The court’s decision overturned a ruling from 1992 in Quill Corp. v. North Dakota that allowed online retailers to skirt sales tax collection responsibilities in states where they don’t have a physical presence.
Brick-and-mortar retailers and others have long argued that the 1992 law was established with catalog sales in mind, and before the meteoric rise of internet retailing. State governments entered the fray, asserting that since the sales tax is a long-established way for state governments to pay for the services their constituents demand, it’s unfair to allow some retailers to skip it.
“Quill established two different sets of rules governing the collection of sales taxes that left traditional retailers badly disadvantaged against their online peers.

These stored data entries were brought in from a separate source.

Se 0 1.866 7.667
Se 3.254 1.866 7.869
Se 6.476 1.866 7.926
Se 9.699 1.868 7.945
Se 12.922 1.866 7.925
Se 16.144 1.865 7.867
Se -1.626 4.684 7.869
Se 1.627 4.685 7.869
Se 4.861 4.673 7.921
Se 8.087 4.668 7.947
Se 11.311 4.668 7.946
Se 14.538 4.672 7.921
Se -3.238 7.475 7.925
Se -0.001 7.485 7.906
Se 3.238 7.475 7.926
Se 6.47 7.469 7.947
Se 12.929 7.469 7.946
Se -4.852 10.265 7.944
Se -1.618 10.272 7.936
Se 1.618 10.272 7.936
Se 4.851 10.265 7.945
Se 8.082 10.262 7.946
Se 11.317 10.261 7.946
Se -6.462 13.057 7.925
Se -3.229 13.062 7.936
Se -0.001 13.066 7.94
Se 3.228 13.062 7.936
Se 6.46 13.057 7.925
Se 9.699 13.053 7.921
Se -8.073 15.849 7.87
Se 8.071 15.847 7.866
Se -4.834 15.857 7.906
Se -1.612 15.865 7.936
Se 1.61 15.864 7.936
Se 4.833 15.857 7.908
Se 9.699 7.466 7.954
W -0.004 0.089 9.501
W -1.54 2.752 9.501
W 1.537 2.754 9.502
W 3.231 0.002 9.566
W 6.461 -0.001 9.615
W 9.699 -0.002 9.631
W 12.936 0 9.615
W 16.171 0.002 9.565
W 4.84 2.798 9.596
W 8.077 2.798 9.632
W 11.321 2.798 9.632
W 14.559 2.796 9.595
W -3.226 5.592 9.595
W 0.002 5.596 9.566
W 3.227 5.592 9.596
W 6.464 5.598 9.63
W 9.7 5.598 9.642
W 12.934 5.598 9.629
W -4.845 8.395 9.632
W -1.615 8.395 9.615
W 1.614 8.395 9.615
W 4.845 8.396 9.632
W 8.082 8.4 9.642
W 11.317 8.4 9.642
W -6.468 11.206 9.632
W -3.233 11.199 9.631
W 0 11.198 9.629
W 3.232 11.2 9.631
W 6.467 11.205 9.632
W 9.699 11.202 9.629
W -8.086 14.009 9.595
W -4.853 14.004 9.615
W -1.618 14 9.629
W 1.617 14 9.629
W 4.851 14.002 9.615
W 8.085 14.01 9.595
C 0 1.866 10.489
Se 3.15 1.87 11.243
Se 16.249 1.87 11.243
Se -1.578 4.591 11.241
Se 1.579 4.592 11.244
Se -8.129 15.937 11.241
Se 8.127 15.936 11.244
Se 6.438 1.865 11.307
Se 9.699 1.865 11.322
Se 12.96 1.865 11.307
Se 4.826 4.652 11.297
Se 8.075 4.662 11.326
Se 11.324 4.662 11.326
Se 14.573 4.652 11.296
Se -3.218 7.442 11.307
Se -0.001 7.433 11.291
Se 3.218 7.443 11.307
Se 6.459 7.461 11.326
Se 9.699 7.466 11.333
Se 12.94 7.461 11.326
Se -4.85 10.266 11.321
Se -1.615 10.256 11.316
Se 1.615 10.256 11.317
Se 4.849 10.267 11.322
Se 8.083 10.275 11.326
Se 11.316 10.275 11.326
Se -6.48 13.091 11.307
Se -3.241 13.072 11.316
Se -0.001 13.066 11.32
Se 3.24 13.073 11.317
Se 6.479 13.091 11.307
Se 9.699 13.094 11.296
Se -4.878 15.882 11.292
Se -1.626 15.87 11.316
Se 1.626 15.869 11.317
Se 4.878 15.883 11.289

A slab (CSe71W36), relaxed in r2SCAN+rVV10:
108
Lattice="19.3992 0 0 -9.6996 16.8002 0 0 0 19" pbc="T T F"
Se 0.001 1.866 7.676
Se 3.268 1.857 7.861
Se 6.483 1.864 7.921

Sb 7.312 -17.831 -6.964
Sb 7.345 -13.629 -6.965
Sb 7.345 -9.446 -6.965
Te 4.272 -13.637 -6.432
Te 4.272 -9.439 -6.432
Te 4.418 -17.831 -6.335
Te 0.502 -11.538 -5.864
Te 0.573 -15.743 -5.791
Te 0.573 -7.333 -5.791
Sb -2.519 -15.746 -5.305
Sb -2.544 -11.538 -5.296
Sb -2.519 -7.33 -5.305
Te -5.433 -15.721 -4.573
Te -5.481 -11.538 -4.565
Te -5.433 -7.355 -4.573
Sb 0.678 -13.628 -3.805
Sb 0.678 -9.448 -3.805
Sb 0.702 -5.244 -3.74
Te -2.066 -13.643 -3.113
Te -2.066 -9.432 -3.113
Te -2.075 -5.244 -3.098
Te 4.02 -5.244 -2.824
Te -9.131 -13.609 -2.522
Te -9.131 -9.466 -2.522
Sb -7.026 -7.371 -1.652
Sb -7.026 -3.118 -1.652
Sb -7.066 -11.538 -1.585
Te 1.018 -7.398 -1.172
Te 1.018 -3.091 -1.172
Te 0.946 -11.538 -1.116
Te -4.984 -9.425 -0.801
Te -4.993 -5.244 -0.828
Te -4.984 -1.063 -0.801
As -10.491 -9.455 -0.283
As -10.491 -1.034 -0.283
As -10.218 -5.244 -0.21

One interstitial F atom (As6FSb18Te36, charge -1), loosely relaxed in r2SCAN+rVV10:
61
Lattice="0 -12.5867 0 -13.1552 0 0.2349 4.7847 0 -12.2627" pbc="T T T"
As 2.019 -11.461 -11.943
As 2.011 -3.129 -11.932
As 1.98 -7.305 -11.843
Te 3.762 -9.447 -11.397
Te 3.762 -5.315 -11.361
Te -3.418 -7.333 -11.282
Te 3.719 -1.074 -11.335
Te -3.366 -11.571 -11.173
Te -3.398 -3.117 -11.213
Sb -1.387 -9.427 -10.432
Sb -1.386 -5.249 -10.436
Sb -0.947 -1.038 -9.856
Te 0.85 -11.362 -9.593
Te 0.871 -3.29 -9.574
Te 0.731 -7.32 -9.522
Te -6.25 -7.342 -8.994
Te -6.244 -11.576 -8.939
Te -6.224 -3.09 -8.94
Sb -9.033 -11.512 -8.388
Sb -9.03 -7.301 -8.399
Sb -9.024 -3.1 -8.405
F -0.25 -1.005 -7.841
Te -2.914 -9.446 -7.371
Te -2.909 -5.231 -7.378
Te -3.159 -1.04 -7.308
Sb -5.857 -9.439 -6.79
Sb -5.853 -5.218 -6.796
Sb -5.957 -1.034 -6.678
Te -9.03 -9.435 -6.377
Ag 2.903 6.644 3.565
Ag -0.015 6.681 3.616
Al 5.746 6.658 3.557
Ag 1.454 9.137 3.592
Ag 2.855 1.709 3.677
Ag 5.782 4.986 5.822
Ag 7.177 -2.459 5.873
Al 1.354 2.506 5.88
Al 4.319 2.465 5.915
Ag 7.19 2.546 5.93
Ag 2.896 4.861 5.931
Ag 0.011 4.998 5.945
Ag 4.338 7.446 5.904
Ag 2.873 0.008 5.967
Ag 0.026 0.087 5.966
Ag 5.73 0.058 5.959
Ag 1.489 7.493 5.996
Ag 5.024 3.673 8.227
Ag 7.916 -1.266 8.333
Ag 2.113 3.619 8.306
Ag 6.495 6.209 8.286
Ag 5.003 -1.311 8.378
Al 0.695 1.237 8.385
Ag 3.578 1.153 8.361
Ag 6.529 1.241 8.374
Ag 8 3.768 8.355
Ag 3.615 6.167 8.39
Ag 0.755 6.258 8.382
Al 2.188 8.683 8.379
Al 3.572 4.488 10.629
Al 5.105 -2.918 10.661
Ag 7.894 -2.93 10.651
Ag 0.759 -0.403 10.667
Ag 6.495 -0.411 10.704
Ag 2.164 2.061 10.704
Ag 5.041 2.097 10.677
Ag 7.962 2.111 10.745
Ag 0.76 4.58 10.701
Ag 6.392 4.589 10.66
Ag 2.275 7.035 10.72
Ag 3.623 -0.486 10.779
Ag 7.918 -4.562 13.043
Ag 6.416 -2.082 13.028
Al 2.143 0.488 13.025
Ag 0.712 2.901 13.039
Ag 3.598 2.933 13.035
Ag 2.168 5.423 13.038
Ag 4.995 5.461 12.971
Al 3.603 -2.046 13.075
Ag 4.99 0.425 13.072
Ag 7.934 0.434 13.059
Ag 6.517 2.921 13.055
Ag 0.847 8.001 13.099

The alloy (Ag60Al12), relaxed in r2SCAN with the slip held at 50% of its length:
72
Lattice="8.6458 -4.9917 0 0 9.9833 0 0 -0.8319 14.1775" pbc="T T T"
Al 7.223 -4.151 1.144
Ag 5.749 -1.705 1.208
Ag 8.639 -1.693 1.176
Ag 1.474 0.815 1.187
Ag 4.285 0.827 1.208
Ag 7.177 0.827 1.194
Ag 5.799 3.414 1.183
Ag 1.43 5.864 1.231
Ag 4.341 5.902 1.173
Al 2.865 -1.625 1.266
Ag 2.9 3.358 1.255
Ag 8.63 3.374 1.256
Ag 8.549 -3.394 3.497
Ag 4.31 -0.85 3.544
Ag 7.159 -0.824 3.547
Ag 5.745 1.732 3.546
Al 5.744 -3.317 3.563
Ag 1.461 -0.849 3.572
Ag 8.623 1.679 3.589
Ag 1.398 4.139 3.566
Al 7.249 4.147 3.564
Ag 4.393 4.21 3.56
Ag 2.908 6.636 3.553
Ag 2.865 1.704 3.679
Ag 4.313 -2.504 5.907
Ag 7.173 -2.47 5.865
Ag 0.02 0.052 5.91
Ag 5.744 0.093 5.903
Al 1.371 2.488 5.867
Al 4.353 2.49 5.92
Ag 7.214 2.543 5.907
Ag 2.883 4.856 5.936
Ag 0.011 4.979 5.923
Ag 5.771 4.997 5.866
Ag 2.844 0.034 5.997
Ag 1.489 7.451 5.951
Ag 5.748 -1.667 8.236
Ag 0.044 3.246 8.198
Ag 2.871 3.195 8.241
Ag 5.706 3.255 8.235
Ag 7.174 -4.203 8.269
Al 2.914 -1.703 8.27
Ag 4.28 0.742 8.276
Al 1.383 0.793 8.293
Ag 7.258 0.799 8.287
Ag 1.493 5.83 8.334
Ag 4.339 5.828 8.306
Ag 0.056 8.343 8.26
Ag 8.625 -4.156 10.636
Ag 7.218 -1.648 10.641
Al 4.305 3.252 10.648
Al 5.82 5.828 10.649
Ag 4.314 -1.733 10.685
Ag 2.858 0.823 10.666
Ag 5.761 0.844 10.67
Ag 1.473 3.349 10.678
Ag 7.135 3.354 10.656
Ag 0.038 5.853 10.745
Ag 1.476 8.301 10.671
Ag 3.021 5.73 10.764
Ag 7.145 -3.321 12.995
Al 2.872 -0.751 13
Ag 5.699 -0.837 13.026
Ag 1.438 1.647 13.023
Ag 4.319 1.681 13.016
Ag 7.231 1.673 13.04
Ag 0.003 4.169 13.038
Ag 5.712 4.229 12.954
Ag 8.639 4.172 13.03
Al 4.327 6.712 13.05
Ag 2.881 4.153 13.062
Ag 1.575 6.753 13.105

The alloy (Ag60Al12), relaxed in r2SCAN with the slip held at 50% of its length:
72
Lattice="8.6458 -4.9917 0 0 9.9833 0 0.7205 0.416 14.1736" pbc="T T T"
Ag 5.739 -1.699 1.214
Ag 8.645 -1.669 1.191
Ag 1.468 0.825 1.201
Ag 4.285 0.832 1.186
Ag 7.175 0.824 1.162
Ag 2.916 3.366 1.217
Ag 5.809 3.396 1.167
Ag 8.637 3.371 1.21
Al 7.219 5.835 1.151
Ag 1.449 5.862 1.18
Ag 4.328 5.892 1.166
Al 2.841 8.342 1.263
Ag 8.548 -3.38 3.503
Ag 4.294 -0.847 3.544
Ag 7.147 -0.823 3.544
Ag 5.743 1.711 3.534
Ag 8.625 1.674 3.536
Ag 1.411 4.145 3.533
Al 7.258 4.149 3.536
Ag 4.406 4.202 3.529
Ag 2.916 6.638 3.543
Al 5.741 6.665 3.553
Ag 1.451 9.136 3.558
Ag 2.865 1.71 3.664
Ag 5.783 5.001 5.834
Ag 7.162 -2.463 5.878
Ag 8.656 -0.018 5.879
Ag 5.722 0.078 5.92
Al 1.368 2.488 5.858
Al 4.352 2.486 5.896
Ag 7.224 2.534 5.855
Ag 2.893 4.841 5.897
Ag 8.671 5.045 5.901
Ag 1.491 7.461 5.909
Ag 4.312 7.486 5.935
Ag 2.842 0.055 6
Ag 8.709 -1.714 8.19
Ag 7.23 0.808 8.226
Ag 2.889 3.198 8.218
Ag 5.73 3.269 8.171
Ag 8.679 3.36 8.231
Ag 1.473 5.839 8.235
Ag 7.203 5.818 8.244
Ag 5.728 -1.704 8.323
Ag 4.258 0.698 8.333
Al 1.408 0.816 8.312
Ag 4.348 5.775 8.286
Al 2.903 8.277 8.265
Ag 5.772 1.669 10.545
Al 4.293 4.108 10.53
Ag 1.463 9.14 10.537
Ag 8.622 -3.358 10.581
Ag 7.266 -0.847 10.564
Ag 8.657 1.674 10.583
Ag 1.511 4.161 10.596
Ag 7.081 4.177 10.594
Ag 2.942 6.656 10.554
Al 5.797 6.665 10.613
Ag 2.894 1.63 10.678
Ag 4.391 -0.887 10.823
Ag 3.621 5.405 12.944
Ag 7.9 -2.05 13.042
Ag 0.731 0.446 13.016
Ag 6.388 0.386 12.989
Ag 2.158 2.922 13.045
Ag 5.027 2.922 12.954
Ag 7.941 2.927 12.988
Ag 0.717 5.442 13.003
Ag 6.472 5.496 12.993
Ag 2.278 7.993 13.041
Al 5.039 -2.077 13.106
Al 3.57 0.469 13.067

The alloy (Ag60Al12), relaxed in r2SCAN with the slip held at 50% of its length:
72
Lattice="8.6473 -4.9925 0 0 9.985 0 -0.7206 0.416 14.1769" pbc="T T T"
Ag 2.228 3.82 1.142
Al 2.113 -1.19 1.337
Ag 0.729 1.3 1.253
Ag 7.964 3.783 1.27
Al 3.608 6.219 1.33
Ag 6.427 -3.682 1.409
Ag 4.922 -1.292 1.369
Ag 7.955 -1.225 1.393
Ag 3.606 1.231 1.387
Ag 6.508 1.223 1.35
Ag 5.098 3.73 1.355
Ag 0.772 6.299 1.361
Ag 0.756 -0.407 3.643
Ag 3.621 4.636 3.63
Ag 2.272 7.102 3.597
Al 5.098 -2.896 3.735
Al 8.011 -2.933 3.652
Ag 6.503 -0.472 3.704
Ag 3.62 -0.405 3.728
Ag 2.121 2.126 3.665
Ag 5.04 2.103 3.695
Ag 7.914 2.073 3.693
Ag 6.53 4.645 3.703
Ag 0.728 4.612 3.771
Ag 7.969 -4.566 6.012
Ag 6.488 -2.086 6.005
Ag 3.587 2.918 6.016
Ag 6.526 2.904 6.038
Al 2.191 5.345 6.021
Ag 5.023 5.394 6.028
Ag 0.776 7.762 5.986
Ag 3.602 7.856 6.019
Ag 2.154 0.351 6.113
Ag 5.07 0.435 6.057
Al 7.892 0.402 6.093
Ag 0.697 2.931 6.057
Al 0.716 1.267 8.337
Ag 8.027 3.741 8.329
Ag 6.545 -3.757 8.392
Ag 4.981 -1.258 8.395
Ag 7.932 -1.284 8.431
Ag 3.509 1.214 8.444
Ag 6.477 1.23 8.383
Ag 2.166 3.732 8.386
Ag 5.064 3.718 8.401
Ag 0.737 6.198 8.353
Ag 3.605 6.231 8.365
Al 2.183 8.673 8.404
Ag 0.716 -0.379 10.633
Al 7.849 -2.92 10.724
Ag 7.902 2.069 10.736
Al 0.687 4.629 10.681
Ag 6.467 4.554 10.728
Ag 2.125 7.07 10.735
Ag 5.081 -2.916 10.755
Ag 3.574 -0.439 10.789
Ag 6.524 -0.431 10.756
Ag 1.973 2.143 10.762
Ag 4.968 2.064 10.757
Ag 3.537 4.593 10.759
Ag 7.922 -4.517 12.984
Al 2.177 5.465 13.001
Ag 6.536 -2.084 13.122
Ag 5.057 0.377 13.117
Al 0.703 2.914 13.061
Ag 3.499 2.939 13.109
Ag 6.45 2.882 13.087
Ag -0.581 5.375 13.089
Ag 5.024 5.387 13.12
Ag 3.567 7.835 13.145
Ag 0.703 7.971 13.113
Ag 2.135 0.435 13.157

The alloy (Ag60Al12), relaxed in r2SCAN with the slip held at 50% of its length:
72
Lattice="8.6473 -4.9925 0 0 9.985 0 0 -0.8321 14.1732" pbc="T T T"
Ag 5.706 -1.676 1.221
Al 2.856 -1.58 1.238
Ag 7.245 0.8 1.193
Ag 0.029 3.358 1.248
Ag 2.884 3.436 1.213
Ag 1.577 5.95 1.208
Ag 0.019 8.33 1.193
Ag 4.286 0.811 1.281
Ag 1.396 0.872 1.3
Ag 5.767 3.258 1.264
Al 4.379 5.824 1.293
Ag 7.139 -4.175 1.453
Ag 4.322 -1.645 3.643
Ag 5.798 0.883 3.631
Ag 0.021 5.811 3.615
Ag 2.994 5.804 3.607
Ag 1.467 8.323 3.615
Ag 7.226 -1.716 3.653
Ag 2.859 0.837 3.722
Al 0.065 0.852 3.712
Ag 1.45 3.336 3.744
Ag 4.339 3.344 3.692
Ag 7.242 3.462 3.659
Al 5.784 5.87 3.783
Ag 7.211 -3.315 6.011
Al 8.605 -0.852 6.028
Ag 5.782 -0.822 5.992
Ag 4.334 1.65 6.036
Ag 7.256 1.656 5.983
Al 2.906 4.092 6.012
Ag 5.758 4.154 6.027
Ag 1.482 6.507 5.958
Ag 4.31 6.624 6.001
Ag 0.038 9.168 5.992
Ag 2.867 -0.907 6.098
Ag 1.427 1.691 6.074
Al 1.433 0.014 8.328
Ag 7.191 -0.024 8.318
Ag 1.45 4.938 8.322
Ag 4.326 4.988 8.347
Ag 0.092 7.49 8.305
Ag 5.695 -2.504 8.372
Ag 4.224 -0.04 8.422
Ag 0.013 2.458 8.433
Ag 2.903 2.488 8.383
Ag 5.806 2.483 8.39
Ag 7.271 4.987 8.395
Al 2.891 7.42 8.381
Ag 1.426 8.362 10.618
Al 8.577 -4.168 10.742
Ag 7.238 -1.681 10.715
Ag 5.693 0.818 10.709
Ag 8.611 0.816 10.672
Ag 7.187 3.327 10.749
Al 1.428 3.374 10.683
Ag 2.851 5.807 10.704
Ag 4.283 -1.695 10.757
Ag 2.686 0.904 10.753
Ag 4.271 3.35 10.755
Ag 5.799 5.818 10.76
Ag 5.785 -0.843 13.047
Ag 7.194 1.656 13.043
Ag 0.154 4.128 13.038
Al 2.901 4.18 13.034
Ag 8.627 4.236 13.046
Ag 1.428 6.707 13.019
Ag 7.249 -3.324 13.098
Ag 2.857 -0.822 13.113
Al 1.436 1.643 13.125
Ag 4.248 1.662 13.069

Hf 0.536 13.064 5.055
O 4.876 7.782 5.222
Hf -0.286 2.248 5.29
O -1.387 4.096 5.257
Hf 0.38 9.622 5.297
O -2.226 1.665 5.523
Hf -3.341 3.466 5.486
Hf 2.927 7.19 5.474
O -1.56 9.042 5.544
Hf -2.809 7.461 5.742
Hf 3.441 11.133 5.77
O -3.816 5.474 6.044
O 2.447 9.194 6.076
O 1.634 5.606 6.25
O 2.272 12.946 6.291
O -1.086 6.601 6.615
O 5.151 10.245 6.632
O -0.304 2.605 7.345
O 0.428 10.046 7.332
O 3.22 7.238 7.618
O -3.01 3.46 7.676
O -3.222 7.333 7.821
O 3.155 11.109 7.915
Hf -4.158 5.368 8.124
Hf 2.099 9.066 8.198
Hf 2.027 5.632 8.391
O -5.416 3.804 8.476
Hf 2.58 13.031 8.501
O 0.06 5.071 8.595
Hf -1.107 6.917 8.643
O 0.923 7.452 8.611
Hf 5.129 10.51 8.675
O 0.657 12.424 8.652
Hf -1.223 3.595 8.911
O -1.535 8.899 8.903
Hf -0.674 10.83 8.91
O -2.405 5.349 9.181
O 3.857 9.007 9.249
O -2.251 1.626 9.408
O 0.552 2.586 9.845
O 1.085 9.992 9.827
H 0.9 3.353 10.348
H -2.25 1.503 10.383
O 2.026 5.436 10.545
O 2.422 13.202 10.621
H 1.231 9.654 10.731
O 5.666 10.563 10.819
O -0.808 6.667 10.868
H -3.53 5.685 11.045
O 4.049 6.998 10.982
O -1.199 4.079 11.081
H 0.737 7.343 11.32
P 2.706 6.451 11.476
P 1.189 13.473 11.506
P -1.441 5.484 11.645
O 1.642 7.64 11.662
H -0.233 11.773 11.813
O -3.005 5.758 11.882
O 0.657 12.1 12.107
H -4.606 4.234 12.544
C 1.806 14.375 12.936
H 2.288 4.773 13.079
C 2.918 5.679 13.105
H -1.643 9.015 13.181
C -0.774 5.569 13.337
H -0.097 6.435 13.312
H 5.481 11.594 13.423
H 2.57 13.739 13.415
H -0.162 4.668 13.495
F 3.779 8.402 13.563
C 6.315 11.084 13.932
H -2.686 6.283 14.141
H 1.559 7.031 14.163
C 2.519 6.525 14.322
F 0.31 2.201 14.43
H 5.91 10.19 14.429
C -1.79 5.746 14.479
F 1.424 9.513 14.587
C 3.536 7.583 14.66
F 3.322 10.642 14.781
H -2.126 4.776 14.875
C -0.074 0.99 14.997
F -0.867 10.673 14.964
H 2.409 5.881 15.206
F -0.796 7.805 15.157
C 2.439 9.835 15.442
F -2.207 1.873 15.501
F -4.553 4.135 15.594
C -1.178 6.547 15.613
C 3.153 8.515 15.867
C -1.115 1.298 16.115
F -0.034 5.949 16.09
F 1.488 11.9 16.138
F -3.327 7.269 16.278
F 4.279 8.83 16.563
C 1.85 10.684 16.619
F 2.311 7.833 16.712
F 5.44 11.137 16.664
F -0.449 3.474 16.778
C -2.155 6.77 16.802
F 0.774 10.088 17.163
C -0.693 2.231 17.285
F -2.414 5.551 17.361
F -1.741 9.028 17.425
F 2.777 10.87 17.586
F 0.444 1.75 17.866
F -2.955 2.766 17.939
C -1.694 7.755 17.923
F -0.412 7.466 18.29
C -1.752 2.392 18.43
F 1.739 4.309 18.916
F 5.029 12.273 19.118
C -2.569 7.745 19.218
F -1.314 3.35 19.278
F -2.479 6.563 19.863
F -2.127 8.722 20.041

A slab (24 Hf and 48 O atoms), relaxed in rev-vdW-DF2 with the first 24 atoms held:
72
Lattice="-11.8704 0 0 -0.6602 -7.3552 0 0 0 36" pbc="T T F"
O -4.606 -4.181 1
O -10.211 -0.504 1
O -1.94 -6.94 1.448
O -7.545 -3.262 1.448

Today’s ruling sets the stage for states to begin leveling the playing field for brick-and-mortar retailers by treating online transactions in the same way they treat in-person ones,” said Andrew Harig, senior director of tax, trade and sustainability at the Food Marketing Institute. “The Supreme Court’s decision is an important victory for FMI members and puts us on a path that will allow for the creation of a balanced, consumer-driven and competitive marketplace.”
Justices Anthony Kennedy, Clarence Thomas, Ruth Bader Ginsburg, Samuel Alito and Neil Gorsuch delivered the opinion, while John Roberts, Stephen Breyer, Sonja Sotomayor and Elena Kagan dissented.
“Quill creates rather than resolves market distortions,” the ruling said. “In effect, it is a judicially created tax shelter for businesses that limit their physical presence in a state but sell their goods and services to the state’s consumers, something that has become easier and more prevalent as technology has advanced.”
Although it is the poster child for e-commerce, Amazon.com wasn’t involved in the lawsuit, and today’s decision doesn’t directly affect the Seattle company, which already collects taxes in every state that has a sales tax.
But in the wake of the ruling, Amazon, eBay, Etsy and online marketplaces will have to keep an eye on how each state handles sales tax legislation and whether they will have to collect the funds on behalf of third-party sellers. Several states have passed legislation forcing a company that provides the platform for sellers to collect sales tax rather than asking the seller to do so.
“This ruling clears the way for a fair and level playing field where all retailers compete under the same sales tax rules,” said Matthew Shay, president and chief executive officer of the National Retail Federation.